I for one doubt that people would accept without complaint the warrantless disclosure to the Government of a list of every Web site they had visited in the last week, or month, or year. But whatever the societal expectations, they can attain constitutionally protected status only if our Fourth Amendment jurisprudence ceases to treat secrecy as a prerequisite for privacy. I would not assume that all information voluntarily disclosed to some member of the public for a limited purpose is, for that reason alone, disentitled to Fourth Amendment protection.

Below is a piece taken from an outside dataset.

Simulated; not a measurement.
{"formula": "IrAl2", "space_group": "Cmcm", "property": "plasma frequency and Fermi velocity", "method": {"name": "r²SCAN", "program": "The DFT code and BoltzTraP2 26.3.1", "known_error": "In our tests on 28 metals, its plasma frequencies missed the measured ones by 13% in the median and were mostly too high, most of all in the magnets Fe and FeSn, at 1.7 and 2.6 times the measured."}, "notes": ["BoltzTraP2 interpolated the bands from 144 irreducible k-points. The sums over the Fermi surface are at 300 K, without spin–orbit coupling. The plasma frequency is Drude's, unscreened. All electrons are taken to have one mean free path λ, which isn't calculated. Correlations that make electrons heavier are left out."], "values": {"plasma_frequency_eV": 4.39, "rms_fermi_velocity_1e5_m_per_s": 7.99, "resistivity_times_mean_free_path_1e-16_ohm_m2": 21.1, "lowest_plasma_frequency_eV": 2.36, "highest_plasma_frequency_eV": 6.82, "resistivity_times_mean_free_path_along_best_axis_1e-16_ohm_m2": 9.15, "resistivity_times_mean_free_path_along_worst_axis_1e-16_ohm_m2": 62.4}, "structure": {"cell": {"a": 3.926, "b": 12.952, "c": 10.687}, "sites": [["Ir", "4c", 0, 0.1453, 0.25], ["Ir", "8f", 0, 0.3589, 0.1215], ["Al", "4c", 0, 0.761, 0.25], ["Al", "4c", 0, 0.957, 0.25], ["Al", "8f", 0, 0.1793, 0.0149], ["Al", "8f", 0, 0.441, 0.6075]], "relaxed_in": "r²SCAN", "starting_structure": "a guess, made by putting other elements into another crystal's structure, and relaxing or resizing it with learned potentials"}, "ground_state": {"method": "r²SCAN", "program": "dft", "energy_above_hull_meV_per_atom": 0, "magnetic_order": "none"}, "notes_on_the_results": {"notes": ["The plasma frequency is 6.82 eV along a, 2.42 along c and 2.36 along b, with a root mean square of 4.39. On their own k-mesh, these sums have 0.17 states per eV and atom at the Fermi level.", "The resistivity times λ is 9.15 × 10⁻¹⁶ Ω m² along a, 59.0 along b and 62.4 along c, with a harmonic mean of 21.1."]}, "run_times": {"this_property": ["r²SCAN single point with band energies, 3 runs (18 atoms, 160 k-points): from 6 s (bands at 66 k-points) to 18 s (bands at 320 k-points) on 16 vCPUs (AMD EPYC), summing to 36 s.", "BoltzTraP2, band interpolation and Boltzmann transport, 2 runs (18 atoms, 8 bands): 4 s (66 irreducible k-points) and 4 s (144 irreducible k-points) on 4 vCPUs (AMD EPYC).", "Together these used 10 vCPU-minutes."]}}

Potential impact on privacy law
Prosecutors make hundreds of thousands of requests for cell-site records each year. And I know from my own experience as a prosecutor that there are many, many cases that would not be proven without those records. If the Supreme Court in Carpenter finds that individuals do have a reasonable expectation of privacy in the non-content data of their communications disclosed to third-parties, the implications for criminal law would be tremendous both in terms of privacy and justice itself. While prosecutors could still get these cell-site location records with search warrants, the reality is that most prosecutors have large caseloads, and obtaining search warrants can be very time consuming, meaning many prosecutors simply won’t be able to get these records for every case where it would be helpful. That, in turn, would lead to fewer convictions.
And, outside of the criminal privacy context, we would also likely see an eventual decrease in the ability of private companies to collect and monetize this data, a practice that is currently a big (and growing) business.
On the other hand, if the Supreme Court goes the other way, and finds that there is no reasonable expectation of privacy in non-content communications disclosed to third-parties, it may become more difficult for plaintiffs to bring invasion of privacy claims or data breach claims.